The plan is to deploy around $1.2 billion into the first stage of the Truganina project, with the initial build expected to deliver about 80 megawatts of capacity, while the firm also works through due diligence on a second separate site closer to Melbourne’s CBD. To speed things up, the company has applied to the Victorian government’s Development Facilitation Program, a pathway that allows major data centre projects above $20 million in metropolitan areas to bypass standard council processes in favour of a faster, centralised approval track.

At the same time, Victoria seems to be positioning itself as a data centre-friendly state even though it currently hosts only about two thirds as many facilities as neighbouring New South Wales. The state government has committed $5.5 million to a Sustainable Data Centre Action Plan and a further $8.1 million to training office-based workers in artificial intelligence, which signals a broader strategy to attract digital infrastructure investment without adding new industry-specific regulations.

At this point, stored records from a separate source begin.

DFT results

Formula, Symmetry, Case, Theory, Computed energy band gap [eV]
Zn2NiY3, No. 10, -, HSE06, 0.00
BiCuBaTe3, No. 11, "(0 1 0)-oriented surface, film 13.2 angstroms in thickness", WC, 0.83
Ni5FeP, No. 123, -, r2SCAN, 0.00
Fe3Co3Pt2Ni2, P4mm, "(110) surface, 7.9 Å film", HSE06, 0.00
Ta2FeS6, No. 12, "nanosheet, layer count 1", PBEsol+DMFT, 0.00
PdYAs, -, "thin film exposing the (100) face, about 14 Å thick, orientation given in the ordered crystal's axes, with lutetium in place of the outermost yttrium", HSEsol, 0.00
Ni2AuIn, P6mm, "(10-10) surface, 14.6 Å film", HSEsol, 0.00
Zn4Cd2S2Te3Se, No. 5, -, r²SCAN+SOC, 0.18
Ta6V7, R-3m, "(10-11) surface, 4.3 Å film", HSE06, 0.00
MnCr5Ta6, No. 71, "(0 0 1)-oriented surface, film 19.4 angstroms in thickness", HISS, 0.00
GeSi2, No. 141, "(1 0 0)-oriented surface, H-terminated 7.8 Å slab", HSE12s, 1.85
SrTeH2F4, No. 2, -, r2SCAN, 2.15
Rb6AsBi, No. 187, -, PBEsol, 0.00
Cu4Ag5, No. 139, "(1 0 1)-oriented surface, film 11.3 angstroms in thickness", HSE06, 0.00
TiHf2NbC4, R3m, "(11-20) surface, 6.4 Å film", PBEsol, 0.00
Al3Zr2, No. 43, "(1 0 0)-oriented surface, film 4.8 angstroms in thickness", HSE06, 0.00
TaCoBaO5, No. 15, "(0 1 0)-oriented surface, film 9.5 angstroms in thickness", HSE06, 2.56
rhombohedral NdOF, -, "(0001)-oriented surface, film 6.5 angstroms in thickness", r2SCAN, 1.91
ordered Ta1.5Nb0.5Mo, No. 123, "(1 1 0)-oriented surface, film 4.5 angstroms in thickness", HSE06, 0.00
Hg4CdSe2Te3, No. 8, -, HSE06, 0.00
InRuLa3, No. 194, "(10-10)-oriented surface, film 13.0 angstroms in thickness", HSEsol, 0.00
B4 MgS, -, "(11-20)-oriented surface, film 10.1 angstroms in thickness", LDA, 3.17
ZrSnBr6, No. 148, "(11-20)-oriented surface, film 17.1 angstroms in thickness", HSE06, 2.51
Zn3SSeTe, Imm2, "(100) surface, 4.0 Å film", LDA, 2.03
β-SrCN2, R-3m, -, PBEsol, 3.18
InAuPd4, No. 12, "(1 0 0)-oriented surface, film 8.4 angstroms in thickness", HISS, 0.00
Zn2CdO3, No. 119, "(1 0 0)-oriented surface, film 8.3 angstroms in thickness", HSE06, 2.06
FrAsSe3, No. 4, "(1 0 0)-oriented surface, film 14.8 angstroms in thickness", r2SCAN, 0.94
FeRuSrO6, No. 149, "(11-20)-oriented surface, film 5.0 angstroms in thickness", HSE06, 2.11
InPd2Sr, No. 194, "(10-10)-oriented surface, film 11.9 angstroms in thickness", HSE06, 0.00
ZrPdAg, P63/mmc, "(11-20) surface, 4.7 Å film", HSE03, 0.00
HfZrSeTe3, Cm, -, SCAN+rVV10, 0.00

All of this is part of a bigger shift where Melbourne increasingly looks like a prime location for large-scale digital infrastructure, particularly for cloud and AI workloads that need reliable power and large, well-connected sites. The city appears to offer more available land and energy options than some competing markets, and other groups are already circling. One Singapore-based asset manager, for instance, is working on a proposed $10 billion data hub in Morwell in the Gippsland renewable energy zone. If power availability, planning approvals and sustainability expectations all align, Victoria seems ready to become a key node in the region’s next wave of data centre growth.